__Aim of the exercise__. Every line of the data below should be printed exactly. Nothing may be dropped.

--- Input for this task ---

Computed values

InGaAlP3 (P3m1) by PBEsol => heat of formation -0.36 eV per atom
Zr₂HfN₃ (P3̄m1, no. 164) by SevenNet-l3i5 (machine-learned potential) => heat of formation -1.75 eV per atom
sodium metasilicate (Cmc2₁, no. 36) by PBEsol => heat of formation -2.40 eV per atom; vs lab value: formation enthalpy = -1554.9 kJ/mol, or -2.6859 eV/atom (298 K)
Mn₂PBr (P3m1, no. 156) by PET-OMat-S (machine-learned potential) (remark: doubtful: it includes the strain energy of another functional's geometry) => heat of formation -0.08 eV per atom
CoFe₈Mn₃ (R32, no. 155) by PET-OMat-S (machine-learned potential) => heat of formation 0.04 eV per atom
ZrGeO4 (P2/c) by PBEsol => heat of formation -2.47 eV per atom
InTaMgC (P6̄m2, no. 187) by SevenNet-l3i5 (machine-learned potential) => heat of formation -0.18 eV per atom
FeVLa₂O₆ (P2₁/c, no. 14) by PBE+U => heat of formation -3.07 eV per atom
Zn2LaTaN4 (I-4m2) by PBEsol => heat of formation -0.58 eV per atom
Mo2Ti2S7Se (P3m1) by optB88-vdW (remark: doubtful: it includes the strain energy of another functional's geometry) => heat of formation -1.14 eV per atom
AlPb2TaO6 (Fm-3m) by r2SCAN => heat of formation -2.47 eV per atom
ordered In₀.₇₅Ga₀.₂₅Te (I4̄2m, no. 121) by MACE-MPA-0 (machine-learned potential) => heat of formation -0.32 eV per atom
titanium orthosilicate (Cmmm, no. 65) by vdW-DF => heat of formation -3.03 eV per atom
Y3In2N5 (R-3m) by r2SCAN => heat of formation -1.16 eV per atom
C54-titanium disilicide by PET-OMat-S (machine-learned potential) => heat of formation -0.55 eV per atom; vs lab value: formation enthalpy = -0.554 eV/atom (mass spectrometry)
ordered Mg₀.₇₅Zn₀.₂₅O (Cmmm, no. 65) by revPBE+D3 (remark: doubtful: it includes the strain energy of another functional's geometry) => heat of formation -2.33 eV per atom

---

__Exercise solution__.
Computed values

InGaAlP3 (P3m1) by PBEsol => heat of formation -0.36 eV per atom
Zr₂HfN₃ (P3̄m1, no. 164) by SevenNet-l3i5 (machine-learned potential) => heat of formation -1.75 eV per atom
sodium metasilicate (Cmc2₁, no. 36) by PBEsol => heat of formation -2.40 eV per atom; vs lab value: formation enthalpy = -1554.9 kJ/mol, or -2.6859 eV/atom (298 K)
Mn₂PBr (P3m1, no. 156) by PET-OMat-S (machine-learned potential) (remark: doubtful: it includes the strain energy of another functional's geometry) => heat of formation -0.08 eV per atom
CoFe₈Mn₃ (R32, no. 155) by PET-OMat-S (machine-learned potential) => heat of formation 0.04 eV per atom
ZrGeO4 (P2/c) by PBEsol => heat of formation -2.47 eV per atom
InTaMgC (P6̄m2, no. 187) by SevenNet-l3i5 (machine-learned potential) => heat of formation -0.18 eV per atom
FeVLa₂O₆ (P2₁/c, no. 14) by PBE+U => heat of formation -3.07 eV per atom
Zn2LaTaN4 (I-4m2) by PBEsol => heat of formation -0.58 eV per atom
Mo2Ti2S7Se (P3m1) by optB88-vdW (remark: doubtful: it includes the strain energy of another functional's geometry) => heat of formation -1.14 eV per atom
AlPb2TaO6 (Fm-3m) by r2SCAN => heat of formation -2.47 eV per atom
ordered In₀.₇₅Ga₀.₂₅Te (I4̄2m, no. 121) by MACE-MPA-0 (machine-learned potential) => heat of formation -0.32 eV per atom
titanium orthosilicate (Cmmm, no. 65) by vdW-DF => heat of formation -3.03 eV per atom
Y3In2N5 (R-3m) by r2SCAN => heat of formation -1.16 eV per atom
C54-titanium disilicide by PET-OMat-S (machine-learned potential) => heat of formation -0.55 eV per atom; vs lab value: formation enthalpy = -0.554 eV/atom (mass spectrometry)
ordered Mg₀.₇₅Zn₀.₂₅O (Cmmm, no. 65) by revPBE+D3 (remark: doubtful: it includes the strain energy of another functional's geometry) => heat of formation -2.33 eV per atom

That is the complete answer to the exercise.